Translation:Esto es imposible de comprender.
It is a bit more tricky than that. #1 imposible is not a verb. #2 There are eight verbs that my reliable grammar book list as needing DE if they are followed by an infinitive. Since 22 people to date thought your comment was worth an upvote, I will take the time to list them. It is great review for me too. The first one you will surely recognize because it is always taught in "Spanish 101" courses. Acabar de (to have just); accordarse de (to remember to); alegrarse de (to be glad to); cansarse de (to be tired of); dejar de (to stop); NOTE: Duolingo has a lot of examples of "dejar de" in their program. ocuparse de (to forget to); tratar de (to try to) EXAMPLES Julio acaba de llegar. Julio just arrived. Me algro de hablarle. (I am glad to talk to you.) This is using the formal you, of course. Me canso de esperar el tren. (I am getting tired of waiting for the train.) DE has many, many uses en español, but you asked about its connections to verbs. Gracias a Barron's Spanish Grammar, 2nd ed., Christopher Kendris.
"Con" means "With" "Un/Una" means "A/An" "De" can mean "to" or "of" or "about", depending on the sentence. It's a very common preposition that is used in almost all existing contexts.
"El auto de mi padre" (My father's car)
"Salir de casa" (To leave home)
"Hablaba de ti" (I was talking about you)

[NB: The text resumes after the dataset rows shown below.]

crystal, system, functional, remark, result
tetragonal (P42/nmc) ZrO2 with Ba on 6.25% of the cation sites and compensating vacancies on 3.12% of the O sites, "clamped to the polar phase's (111) plane at 0% biaxial strain, in its own lowest orientation, one quasi-random Zr30Ba2O62 cell", HSE06 on r²SCAN+rVV10 geometries, "not checked against measurements; the tetragonal cell is distorted, and is tetragonal only on average", computed E_gap (counting any defect levels) 5.21 eV
amorphous Ga-Zn oxide (Ga:Zn = 5:1), "H atom (neighbours Zn at 1.64 Å (which has 3 O); nearest O at 2.26 and 2.38 Å; H at 2.12 Å) with the most spin in its sphere at an O vacancy holding two H (charge +1; as two H on metals; the missing O was bonded to 2 Ga and 2 Zn; nearest metals Ga at 2.0 Å, Zn at 2.0 Å, Zn at 2.3 Å, Ga at 2.4 Å and Ga at 3.3 Å)", LAK on r²SCAN geometries, a learned potential made the glass; this form is never the stable one in HSE06, ¹H Fermi contact hyperfine coupling 802 MHz; smallest-magnitude principal value of the ¹H hyperfine tensor 799 MHz; ¹H hyperfine coupling tensor principal component (intermediate in magnitude) 802 MHz; largest-magnitude eigenvalue of the ¹H hyperfine matrix 804 MHz
pristine Ru(0001), "N atom (in H3N2; bonded to 2 H and N, and to Ru of the surface) of the adsorbed product of the step N2H4 → NHNH2* + H* (N2H4 dissociates at a bond to H), adsorbed at an areal density of 0.99/nm²", r²SCAN+rVV10, the product may have lower forms, interatomic distance between bonded N and H atoms 1.02 Å; bond length d(N-N) 1.45 Å; N–Ru bond length to the surface 2.17 Å; z coordinate relative to the highest non-hydrogen atom of the slab without adsorbate 2.1 Å
InGaZnO4 (amorphous), "H atom (neighbours Zn at 1.85 Å (which has 4 O); nearest O at 2.37 and 2.59 Å) with the most spin in its sphere at interstitial H (charge 0; as H on metal; nearest metals Zn at 1.9 Å, In at 2.7 Å, Ga at 2.9 Å, Ga at 3.2 Å and In at 3.2 Å)", LAK on r²SCAN geometries, a learned potential made the glass; the structure isn't a minimum in HSE06; this form is never the stable one in HSE06, s contribution to the local spin moment in the PAW sphere 0.288 electrons
silicon (Si), "H_i–C_i pair, charge -1, atom: Si with 1 C at 1.88 Å and 2 Si at 2.30 to 2.31 Å, 1.9 Å from the defect", r²SCAN ΔSCF, such values missed their lab check; one k-point can split like atoms by about 0.3 eV; the frozen core may make Si's shifts 10 to 20% too large, Si 2p core-level shift relative to the perfect crystal -0.94 eV; initial-state contribution to the Si 2p core-level shift relative to the perfect crystal -0.72 eV; final-state term of the Si 2p CLS (referenced to the defect-free bulk) -0.22 eV
two-atom system of uncharged Mn and Sr in free space, lowest-energy electronic solution found, scalar-relativistic r²SCAN, -, HOMO energy at 1.2 Å -3.93 eV; HOMO energy at 1.3 Å -3.17 eV; HOMO energy at 1.4 Å -2.64 eV; HOMO energy at 1.5 Å -2.29 eV; HOMO energy at 1.6 Å -2.96 eV; HOMO energy at 1.8 Å -3.43 eV
gas-phase dissociative electron attachment e⁻ + GaMe2(nPr) → GaMe2⁻ + nPr, -, B2GP-PLYP-D3(BJ)//ωB97X-D3(BJ), not checked against measurements, thermochemical onset at 0 K 2.10 eV
cyclo[C(O)CH2CHCHCHCHCHCH]* + * → cyclo[C(O)CHCHCHCHCHCHCH]* + H* over Cu(111), -, RPBE//rev-vdW-DF2, -, ETS relative to the gas-phase reactant 2.04 eV
clean Ge(001)-(2×1) surface, "reaction AsH3(g) → AsH2* + H* (dissociative adsorption; AsH2 goes to the Si atom and H to the Ge atom) at the two atoms of one dimer (bare Ge and bare Si), 2.56 nm² slab cell", rev-vdW-DF2//r²SCAN+rVV10, r2SCAN+rVV10 missed its lab check on barriers, ΔE‡ (from the adsorbed state) 0.65 eV; relative energy of the transition state (zero = separated reactants) -0.08 eV; backward reaction barrier 1.56 eV
HfI4(ads) on clean Mo(110), "non-dissociative adsorption, θ = 0.89 nm⁻²", r²SCAN+rVV10, "partly dissociated, with a bond stretched by over 18%", shortest bond from adsorbate Hf to surface Mo 2.73 Å; shortest bond from adsorbate I to surface Mo 2.81 Å; largest change in Hf–I bond distance upon adsorption 0.502 Å
H-passivated GaN(0001) (2×2) surface with N adatoms, "reaction CH3(g) + H* → CH4(g) (abstraction by a radical) at a surface N adatom, 1.05 nm² slab cell", rev-vdW-DF2//r²SCAN+rVV10, not checked against measurements, "ΔE_rxn from the separated reactants to the separated products 0.04 eV; ΔE_rxn from the separated reactants to the adsorbed products, prior to desorption -0.05 eV; desorption energy of the gaseous product 0.09 eV"
H2S adsorbed on the clean TiC(100) surface, "coverage 0.82 per nm², reacted: split into SH (on C and Ti) and H (on C), 1 S-H bond opened", r²SCAN+rVV10, this method missed its lab check; other products may be lower, E_ads for reactive adsorption from the gas phase (negative if exothermic) -1.13 eV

This is what confuses me about when to add those little words that, to me, seem repetitive. Comprender already means 'to understand' or 'to comprehend'. Adding another word before that seems like you'd be saying "This is impossible to to comprehend." Sometimes the extra words are left off and sometimes they aren't. I can't totally figure out the rule on this.